9 December, 2020
Sale of old library could safeguard coastal walkway
A bid to buy a property to secure public access to the Takapuna-to-Milford beach walk where it crosses private land at Black Rock is being advanced by the Devonport-Takapuna Local Board.
Board members agree that buying 9 Kitchener Rd would safeguard the popular walkway for future generations, but are split on how any purchase should be funded.
Board chairman Aidan Bennett said the “window of opportunity” to buy the land and cottage should be acted upon to create a public reserve and potentially a writers’ or artists’ retreat. “It’s a little gem and would make a fantastic park for this community.”
Money from the intended sale of the former library building at No 2 The Strand, Takapuna, could fund the purchase, he said. “This is an example of us using assets to create future assets for the community.” Three councillors who oppose the sale of the old library building – declared surplus by Auckland Council this year and set to be disposed of by council development arm Panuku – want other ways of funding the beach property purchase explored.
Bennett said the council did not have surplus money for purchases, but given the unoccupied property at No 2 The Strand was an endowed building, proceeds from its sale would be available to spend in the local-board area.
Member Toni van Tonder said the dilapidated library was just sitting there and was set to be sold. “This is our opportunity to do something.”
Since a wooden bridge boardwalk over rocks was washed out beyond repair in 2011, the seafront property at 9 Kitchener Rd has been crossed by up to 1000 people a day, thanks to the good graces of its occupant Paul Firth, whose family has owned the land since the 1940s.
Another private owner might not allow this, jeopardising future access to that section of the track which is now part of Te Araroa, the country-long walkway.

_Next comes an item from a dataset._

nearest ideal polyhedron, halved if it's chiral and its ligand isn't. A linear complex has the whole molecule's, if that is larger. Other forms, conformers and orbital degeneracy aren't counted. Solutes are at 1 mol/L, and water is the pure liquid.", "energies": "Final energies are single points by PySCF, in the def2-TZVPD basis with density fitting, in SMD's continuum of water at 25 °C, with SMD18's radii for Br and I and at least 2 Å for each metal. Elements past Kr have def2's scalar-relativistic core potentials, and there is no other relativity, no spin–orbit coupling and no counterpoise correction. The second continuum is C-PCM, with 1.2 times the van der Waals radii (1.32 Å for H, and at least 2.4 Å for metals) and no surface tensions. The values in a vacuum are on the same structures. There most ions with two or more negative charges don't bind their last electrons, which only the basis holds in. Open shells are unrestricted. Several fillings of the centre's open shell were tried where its levels lie close.", "water": "With outer waters, a water molecule's chemical potential is the step from (H₂O)₁₂ to (H₂O)₁₃, by the means of about 16 searches of each. Without them, it's that of one molecule in the continuum, at 55.34 mol/L.", "protons": "With outer waters, the proton's chemical potential is calculated, as the step from (H₂O)₁₂ to H⁺(H₂O)₁₂. Without them it isn't calculated: its hydration free energy is −1112.5 kJ/mol, which Tissandier and colleagues derived from measurements (as given by Kelly, Cramer and Truhlar, J. Phys. Chem. B 111, 408).", "electrons": "The electron is at the standard hydrogen electrode, with H₂ gas at 1 bar calculated in the same method.", "properties": "Charges, spins and Wiberg's bond orders are of ωB97M-V's orbitals in SMD, in intrinsic atomic orbitals that are built on the free atoms' Hartree–Fock orbitals. The frontier levels are that calculation's too, where the lowest empty one is often a diffuse state, and the dipole is about the centre of mass.", "tests": "Of 210 species that were searched again with twice the starts, 7 came out over 14 kJ/mol lower with outer waters, which is 2.5 powers of ten in a constant, and 5 as much higher. The largest fall was 20 kJ/mol. Of 893 searches of outer waters on ions that had several, 4 ended over 25 kJ/mol above another. Such a stray is left out, but wouldn't be noticed in a complex with a ligand, which has only one. In 91 reactions with no outer waters, ωB97M-V/def2-QZVPPD was 3.0 kJ/mol from the main method on average (4.7% of their free energies' mean size). In 91 reactions with no outer waters, ωB97M-V by Psi4 was 0.9 kJ/mol from the main method on average (1.4% of their free energies' mean size).", "runs": "The runs below include those on rival forms, whose warnings needn't apply to the forms that are used."}, "results": [{"model": "with 12 outer waters", "equation": "[MnF(H₂O)₅]²⁺ + e⁻ ⇌ [MnF(H₂O)₅]⁺", "known_error": "Against 64 potentials that were measured, or follow from measured constants, ωB97M-V's values with 12 outer waters were 0.19 V off on average (33% of their mean size), with a mean error of +0.12. The other methods' average misses were: PBE0-D3(BJ) 0.19, r²SCAN-D4 0.30, CCSD(T) 0.09 (on 12). Between like-charged cases that differ only in the ion or the ligand, the 95 changes were off by 35% of their measured mean size, and 96% of the 75 of 0.2 V or more had the right sign. Within one oxidation state, the 37 changes were off by 13% of their measured mean size, and 100% of the 27 of 0.2 V or more had the right sign. The check of ωB97M-V, whose marks were 0.3 V, 50% and 85%, was passed. For the 8 with this case's charges, the mean error was +0.09, with a standard deviation of 0.18. For the 5 with this ion, the mean error was +0.23, with a standard deviation of 0.18. Too few have this ligand to give an error for those.", "scatter": "Independent searches of one solute's outer waters scatter by about 6 kJ/mol, which here is a standard deviation of about 0.09 in the value.", "standard potential against the hydrogen electrode, in V": {"ωB97M-V": 1.35, "PBE0-D3(BJ)": 1.31, "r²SCAN-D4": 0.8}, "agreement": "The 3 methods agree in sign, and span 0.55, or 41% of ωB97M-V's value. They share the structures and the model of the water, whose errors aren't in that spread."}, {"model": "with no outer waters", "equation": "[MnF(H₂O)₅]²⁺ + e⁻ ⇌ [MnF(H₂O)₅]⁺", "known_error": "Against 64 potentials that were measured, or follow from measured constants, ωB97M-V's values with no outer waters were 0.49 V off on average (84% of their mean size), with a mean error of +0.45. The other methods' average misses were: PBE0-D3(BJ) 0.38, r²SCAN-D4 0.26, LC-ωPBE-D3(BJ) 0.44, CCSD(T) 0.29 (on 12). Between like-charged cases that differ only in the ion or the ligand, the 95 changes were off by 28% of their measured mean size, and 99% of the 75 of 0.2 V or more had the right sign. Within one oxidation state, the 37 changes were off by 14% of their measured mean size, and 100% of the 27 of 0.2 V or more had the right sign. The check of ωB97M-V, whose marks were 0.3 V, 50% and 85%, was missed. For the 8 with this case's charges, the mean error was +0.53, with a standard deviation of 0.16. For the 5 with this ion, the mean error was +0.55, with a standard deviation of 0.32. Too few have this ligand to give an error for those.", "standard potential against the hydrogen electrode, in V": {"ωB97M-V": 1.73, "PBE0-D3(BJ)": 1.5, "r²SCAN-D4": 1.0, "LC-ωPBE-D3(BJ)": 1.55}, "agreement": "The 4 methods agree in sign, and span 0.73, or 42% of ωB97M-V's value. They share the structures and the model of the water, whose errors aren't in that spread.", "in_another_continuum": {"ωB97M-V in C-PCM": 2.1}}], "free_energy's_parts_kJ_per_mol, with H₂ as the reductant": {"ωB97M-V energy in a vacuum": 392.7, "ωB97M-V SMD solvation": 597.8, "the protons' cited hydration": -1112.5, "B3LYP-D4 nuclear motion, with spin and symmetry": -44.7, "total with no outer waters": -166.8, "ωB97M-V change to the model with outer waters": 36.6, "total with 12 outer waters": -130.2}, "species": [{"species": "[MnF(H₂O)₅]²⁺", "spin": "quintet", "spins_tried": ["quintet"], "ωB97M-V_⟨S²⟩": 6.027, "coordination_number": 6, "shape": "octahedral", "opposite_each_other": ["F and H₂O", "H₂O and H₂O", "H₂O and H₂O"], "bonds_to_the_centre": [{"donor": "F", "B3LYP-D4_lengths_Å": [1.76], "ωB97M-V_bond_orders": [0.66]}, {"donor": "H₂O", "B3LYP-D4_lengths_Å": [1.968, 2.068, 2.07, 2.137, 2.142], "ωB97M-V_bond_orders": [0.33, 0.26, 0.26, 0.21, 0.21]}], "ωB97M-V_charges_e": {"Mn": 1.78, "F": -0.57, "H₂O, on average": 0.16}, "ωB97M-V_spin_on_the_centre": 3.82, "most_positive_proton": {"on": "O", "ωB97M-V_charge_e": 0.462, "B3LYP-D4_bond_length_Å": 0.975}, "ωB97M-V_levels_eV": {"highest filled": -11.335, "lowest empty": -2.068}, "ωB97M-V_dipole_D": 9.74, "ωB97M-V_SMD_solvation_energy_kJ_per_mol": -983.5, "B3LYP-D4_zero_point_energy_kJ_per_mol": 331.4, "symmetry_number": 4, "searched": {"relaxations by the learned potential": 264, "constitutions ranked by DFT": 13, "forms that DFT began to relax": 14}, "B3LYP-D4_harmonic_wavenumbers_cm⁻¹": "60 92 105 109 110 128 135 143 162 170 184 189 194 209 215 343 349 382 419 430 439 446 460 504 613 620 625 652 682 768 1573 1578 1578 1579 1585 3695 3720 3721 3730 3732 3770 3796 3797 3804 3807", "B3LYP-D4_atoms_Å": "Mn 0.000 0.000 0.000; F 0.881 0.690 1.358; O 1.736 -1.031 -0.700; O -0.527 -1.654 1.125; O -0.965 -0.746 -1.545; O -1.855 0.942 0.511; O 0.507 1.611 -1.197; H 1.978 -0.872 -1.629; H 1.732 -1.997 -0.586; H -0.562 -1.545 2.092; H -1.343 -2.118 0.869; H -0.666 -1.608 -1.890; H -1.938 -0.776 -1.484; H -1.848 1.915 0.496; H -2.220 0.692 1.377; H 0.739 2.447 -0.757; H -0.114 1.835 -1.912", "its_clusters_with_outer_waters": [{"hydrogen_bonds_given_to_the_outer_waters": 10, "hydrogen_bonds_taken_from_them": 1, "ωB97M-V_charge_on_them_e": 0.8, "B3LYP-D4_bonds_to_the_centre_Å": {"F": [1.803], "H₂O": [1.953, 1.965, 2.013, 2.235, 2.241]}, "ωB97M-V_chemical_potential_less_that_with_no_outer_waters_kJ_per_mol": -55.5}], "the_first_cluster's_B3LYP-D4_atoms_Å": "Mn 0.000 0.000 0.000; F 1.496 -0.168 0.992; O 0.478 -1.836 -1.183; O -0.995 -1.172 1.300; O -1.676 0.222 -0.977; O -0.609 1.804 1.181; O 1.016 1.060 -1.306; H 0.305 -1.697 -2.146; H -0.141 -2.549 -0.914; H -1.713 -0.663 1.772; H -1.408 -1.962 0.841; H -2.043 -0.540 -1.518; H -1.857 1.073 -1.478; H -0.838 2.598 0.630; H -1.409 1.570 1.709; H 1.530 1.869 -0.982; H 0.635 1.243 -2.211; O -2.451 5.975 0.858; H -3.270 6.204 0.390; H -2.740 5.736 1.753; O -1.043 3.993 -0.351; H -1.553 4.725 0.084; H -0.173 4.364 -0.568; O -0.258 -1.326 -3.782; H -0.184 -0.348 -3.894; H 0.133 -1.726 -4.573; O -2.632 0.540 2.522; H -3.559 0.616 2.251; H -2.629 0.522 3.514; O -2.530 -5.713 0.534; H -3.491 -5.830 0.600; H -2.244 -6.399 -0.090; O -2.574 -1.778 -2.448; H -3.400 -1.623 -2.931; H -1.844 -1.734 -3.112; O -0.076 1.414 -3.701; H 0.368 1.979 -4.351; H -0.881 1.901 -3.401; O -2.113 2.471 -2.283; H -1.789 3.148 -1.632; H -3.028 2.702 -2.503; O -1.741 -3.194 -0.210; H -2.060 -4.099 0.025; H -2.250 -2.885 -0.989; O -2.446 0.481 5.226; H -2.842 -0.304 5.637; H -2.868 1.231 5.676; O 1.690 2.945 2.216; H 1.469 3.784 2.648; H 0.823 2.521 2.016; O 2.407 3.078 -0.409; H 2.189 3.136 0.557; H 2.150 3.934 -0.785"}, {"species": "[MnF(H₂O)₅]⁺", "spin": "sextet", "spins_tried": ["sextet"], "ωB97M-V_⟨S²⟩": 8.752, "coordination_number": 6, "shape": "octahedral", "opposite_each_other": ["F and H₂O", "H₂O and H₂O", "H₂O and H₂O"], "bonds_to_the_centre": [{"donor": "F", "B3LYP-D4_lengths_Å": [1.987], "ωB97M-V_bond_orders": [0.27]}, {"donor": "H₂O", "B3LYP-D4_lengths_Å": [2.253, 2.254, 2.258, 2.258, 2.258], "ωB97M-V_bond_orders": [0.14, 0.14, 0.13, 0.14, 0.14]}], "ωB97M-V_charges_e": {"Mn": 1.46, "F": -0.84, "H₂O, on average": 0.07}, "ωB97M-V_spin_on_the_centre": 4.79, "most_positive_proton": {"on": "O", "ωB97M-V_charge_e": 0.431, "B3LYP-D4_bond_length_Å": 0.971}, "ωB97M-V_levels_eV": {"highest filled": -9.147, "lowest empty": 0.432}, "ωB97M-V_dipole_D": 11.99, "ωB97M-V_SMD_solvation_energy_kJ_per_mol": -385.7, "B3LYP-D4_zero_point_energy_kJ_per_mol": 314.8, "symmetry_number": 4, "searched": {"relaxations by the learned potential": 264, "constitutions ranked by DFT": 13, "forms that DFT began to relax": 7}, "other_forms": [{"form": "[MnF(H₂O)₄]⁺", "spin": "sextet", "shape": "trigonal bipyramidal", "donors": {"F": 1, "H₂O": 4}, "free_energy_above_it_with_no_outer_waters_kJ_per_mol": {"ωB97M-V": 10.2, "PBE0-D3(BJ)": 6.0, "r²SCAN-D4": 10.5, "LC-ωPBE-D3(BJ)": 4.6}}], "B3LYP-D4_harmonic_wavenumbers_cm⁻¹": "17 48 64 64 67 93 99 102 104 105 112 116 118 120 208 212 267 271 292 312 314 320 325 334 420 451 452 463 465 477 1572 1573 1574 1575 1577 3755 3756 3756 3757 3758 3832 3832 3832 3833 3834", "B3LYP-D4_atoms_Å": "Mn 0.000 0.000 0.000; F 0.310 0.888 1.751; O -2.252 -0.105 0.125; O -0.331 1.935 -1.107; O 0.085 -2.072 0.879; O 2.199 -0.085 -0.508; O -0.172 -0.984 -2.025; H -2.745 0.394 -0.547; H -2.651 -0.990 0.132; H -0.055 1.955 -2.038; H 0.061 2.727 -0.707; H -0.395 -2.770 0.405; H -0.194 -2.153 1.805; H 2.452 0.219 -1.395; H 2.780 0.397 0.101; H 0.441 -1.714 -2.209; H -1.051 -1.325 -2.255", "its_clusters_with_outer_waters": [{"hydrogen_bonds_given_to_the_outer_waters": 10, "hydrogen_bonds_taken_from_them": 6, "ωB97M-V_charge_on_them_e": 0.3, "B3LYP-D4_bonds_to_the_centre_Å": {"F": [2.077], "H₂O": [2.212, 2.222, 2.244, 2.293, 2.316]}, "ωB97M-V_chemical_potential_less_that_with_no_outer_waters_kJ_per_mol": -26.0}], "the_first_cluster's_B3LYP-D4_atoms_Å": "Mn 0.000 0.000 0.000; F 0.280 1.022 1.786; O -2.206 -0.063 0.252; O -0.213 1.948 -1.190; O 0.138 -1.959 1.018; O 2.261 0.239 -0.443; O -0.049 -0.959 -2.028; H -2.610 0.568 -0.389; H -2.582 -0.940 -0.001; H 0.383 1.858 -1.963; H 0.104 2.762 -0.715; H -0.310 -2.710 0.551; H -0.183 -1.993 1.959; H 2.328 0.556 -1.368; H 2.598 0.968 0.126; H 0.359 -1.858 -2.098; H -0.945 -1.012 -2.446; O 2.717 -2.470 0.070; H 1.892 -2.442 0.603; H 2.813 -1.525 -0.177; O -2.891 1.586 -1.885; H -2.847 0.772 -2.430; H -1.952 1.852 -1.768; O -2.597 -0.996 -2.980; H -2.946 -1.595 -2.275; H -2.822 -1.410 -3.826; O -1.392 0.606 3.734; H -1.069 1.053 4.530; H -0.747 0.844 3.016; O -0.955 -3.987 -0.424; H -0.233 -3.969 -1.090; H -0.934 -4.875 0.005; O 0.799 4.090 0.137; H 1.240 4.712 -0.462; H 1.526 3.613 0.601; O -3.137 -2.447 -0.746; H -3.952 -2.897 -0.478; H -2.401 -3.104 -0.642; O -0.825 -2.047 3.537; H -1.047 -1.098 3.722; H -0.156 -2.285 4.196; O -0.986 -6.410 0.866; H -0.993 -7.182 0.277; H -0.205 -6.542 1.427; O 2.483 2.303 1.381; H 1.670 1.836 1.719; H 3.072 2.423 2.141; O 1.205 -3.377 -2.008; H 1.675 -3.747 -2.769; H 1.891 -3.136 -1.332; O 1.608 0.943 -3.052; H 1.901 0.973 -3.975; H 1.019 0.157 -2.963"}], "run_times": ["a search by a learned potential (OrbMol-v2, with a cheap continuum), with single points and forces by B3LYP-D4 in C-PCM water in PySCF, 2 runs (17 atoms): 169 to 220 s each on 8 vCPUs (AMD EPYC).", "relaxation of the likeliest forms by B3LYP-D4 in C-PCM water, in PySCF, 5 runs (14 to 20 atoms): 80 to 739 s each on 8 vCPUs (AMD EPYC, Intel Xeon).", "a search by a learned potential (OrbMol-v2, with a cheap continuum and a closed-shell stand-in for the centre), with single points and forces by B3LYP-D4 in C-PCM water in PySCF (17 atoms): 259 s on 8 vCPUs (Intel Xeon).", "a search by a learned potential (OrbMol-v2, with a cheap continuum), with single points by B3LYP-D4 in C-PCM water in PySCF, 2 runs (3 to 20 atoms): 18 to 203 s each on 8 vCPUs (AMD EPYC).", "relaxation of the likeliest forms by B3LYP-D4 in C-PCM water, in PySCF (3 atoms): 17 s on 4 vCPUs (AMD EPYC).", "vibrations by B3LYP-D4 in C-PCM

The board was told that Firth wanted to strike an agreement to sell and have the land made available for the enjoyment of future generations.
His sister Ann, who died several years ago, had a co-share of the property and her wishes were said to be that it be held in trust for the people of Auckland, with the intention that the cottage be used as a writers’ centre.
A new pathway down to the coastal track from near where Hurstmere Rd curves into Kitchener Rd could be created. This would allow easy access to Thorne Bay to the south or along to Milford.
Board deputy chair George Wood said Firth, now in his mid-70s, was keen to see the matter settled. “He is being very generous in his discussions.” Wood seconded a notice of motion by Bennett that urged council staff begin talks with the Firth family lawyers to explore sales options.
Wood said: “One of the reasons I joined this board was to secure access across this property for the future.” Bennett commended his efforts.
Jan O’Connor, Ruth Jackson and Trish Deans, who oppose the sale of No. 2 The Strand, cautioned against presuming the wishes of the estate of Ann Firth. They advised also against discussing property matters in a public meeting.
Jackson said it was never good for funds to buy a property being dependent on the sale of another. “It creates a property purchase chain where you don’t need one.”
No development needed to take place until funds allowed, said Bennett. He called for a confidential briefing from Panuku to update the board on sales matters.
“As a local board we need to embrace these opportunities and prepare for the future, not just hold on to fixed ideas and old assets,” he said.
No. 2 The Strand, along with other properties and reserves the council is keen to look at selling, is currently subject to High Court proceedings by a community group, Save Our Shore Public Spaces, seeking to halt the sales. The council has filed a defence, agreeing to consult over it.
Decisions rest with its Finance Committee, although local board preferences over asset “optimisation” in Takapuna will be discussed further in February.